Your goal
The text on how Forgemoji works shows several emoji characters. List all of them, and give for each one everything that the text puts in parentheses after it.

#### Supplied text

How Forgemoji Works

Last updated: May 2026

Published May 2, 2026Reviewed June 22, 2026

By Lois Chen·Co-founder, Emoji Linguistics

Lois researches how emoji evolve across platforms and cultures. She has published emoji field guides referenced by Unicode working groups and a dozen Gen-Z linguistics papers.

Read full bio →

The short version

You pick two emojis. Forgemoji sends them through a multi-step AI pipeline and returns a unique, transparent-background PNG in about 15 seconds. There is no database of pre-made combinations — every result is generated from scratch, which means the same two emoji inputs can produce a different image each time.

Step 1 — Emoji interpretation

When you hit Generate, Forgemoji reads the Unicode characters you selected and resolves them into a semantic description. An emoji like 🔥 carries visual traits (orange flame, tapered shape, glow) as well as cultural meaning (intensity, hype, danger). The same applies to 💀 (skull, mortality, dark humour) or 🌸 (cherry blossom, fleeting beauty, Japanese aesthetic).

########
#### Entries shown

hexagonal Sc$_6$RuBi$_2$ (P$\bar{6}$2m, #189) | r2SCAN | nearest neighbours (Sc–Ru): 2.69 Å | nearest neighbours (Sc–Bi): 3.06 Å
trigonal WMoTe$_2$Se$_2$ (P3m1, #156) | HSE06 | calculated least direct gap: 0.63 eV | calculated band gap with spin-orbit coupling: 0.33 eV | calculated least direct gap with spin-orbit coupling: 0.33 eV
tetragonal SrAg$_2$Sb$_2$ (P4/nmm, #129) | r2SCAN+rVV10 | shear modulus: 19.8 GPa | Young's modulus: 53.7 GPa | Poisson ratio: 0.35 | density: 7.06 g/cm³ | hydrostatic bulk modulus: 61.6 GPa | universal anisotropy index: 0.16
monoclinic TlBa$_2$(OH)$_7$ (C2/c, #15) | r2SCAN | mean electron mass: 0.54 m_e
tetragonal Ti$_5$NbAl$_4$ (P4/mmm, #123) | r2SCAN | colour CIELAB (L*): 80 | colour CIELAB (a*): 0.00 | colour CIELAB (b*): 3 | colour CIELAB (C*): 3
monoclinic K$_5$SbO$_5$ (C2, #5) | HSE06 | calculated least direct gap: 3.10 eV | calculated band gap with spin-orbit coupling: 2.86 eV | calculated least direct gap with spin-orbit coupling: 3.10 eV
tetragonal Rb$_5$AuO$_2$S (P4/mmm, #123) | r2SCAN+rVV10 | volume: 31 Å³/atom
monoclinic Mn$_3$O$_4$F$_2$ (C2/m, #12) | r2SCAN+U shifted to the HSE06 gap | refractive index at 589 nm (nearly perpendicular to the ab plane): 2.65 | refractive index at 589 nm (at 7° from a): 3.00 | refractive index at 589 nm (along b): 3.13
orthorhombic LaMgZn (Pmma, #51) | r2SCAN | resistivity times mean free path along worst axis: 23.0 ×10⁻¹⁶ Ω m²
orthorhombic LiHf(CO$_3$)(PO$_4$) (Pmn2$_1$, #31) | r2SCAN | mean electron mass: 6.60 m_e
orthorhombic Sr$_5$Sn$_2$Bi$_2$ (Cmce, #64) | r2SCAN+rVV10 | mean Bader basin volume (Sr): 22.6 Å³ | mean Bader basin volume (Sn): 50.8 Å³ | mean Bader basin volume (Bi): 59.0 Å³
triclinic C$_{36}$H$_{29}$N$_3$O$_8$ (P1, #1) | r2SCAN+rVV10 | mean Bader charge (C): 0.31 e | mean Bader charge (H): 0.07 e | mean Bader charge (O): -1.19 e | mean Bader charge (N): -1.27 e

Computed values

Compound, Symmetry, Functional, Result
CsSm(SeO3)2, C2/c, r2SCAN shifted to the HSE06 gap, n∞ 1.82; electronic part of the relative permittivity (εel) 3.31; optical constant n at 589 nm 1.85; long-wavelength birefringence 0.097; birefringence at 589 nm 0.104; Abbe value 39
Zn₆PdRhBa₂, #225, r2SCAN, Rh–Zn nearest-neighbor distance 2.42 Å; Pd–Zn nearest-neighbor distance 2.46 Å; Ba–Zn nearest-neighbor distance 3.45 Å
Ta₂TeSe₈, #97, r2SCAN+rVV10, average atomic basin volume of tantalum from Bader analysis 12.9 Å3; average atomic basin volume of tellurium from Bader analysis 36.9 Å3; average atomic basin volume of selenium from Bader analysis 27.8 Å3
Lu5Os2O12, C2/m, r2SCAN, binding energy per atom relative to free atoms (SOC included) 6.66 eV atom⁻¹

########

Output of the task
The text shows three emoji characters. The first is 🔥, with the visual traits "orange flame, tapered shape, glow" and the cultural meaning "intensity, hype, danger". The second is 💀, with "skull, mortality, dark humour". The third is 🌸, with "cherry blossom, fleeting beauty, Japanese aesthetic".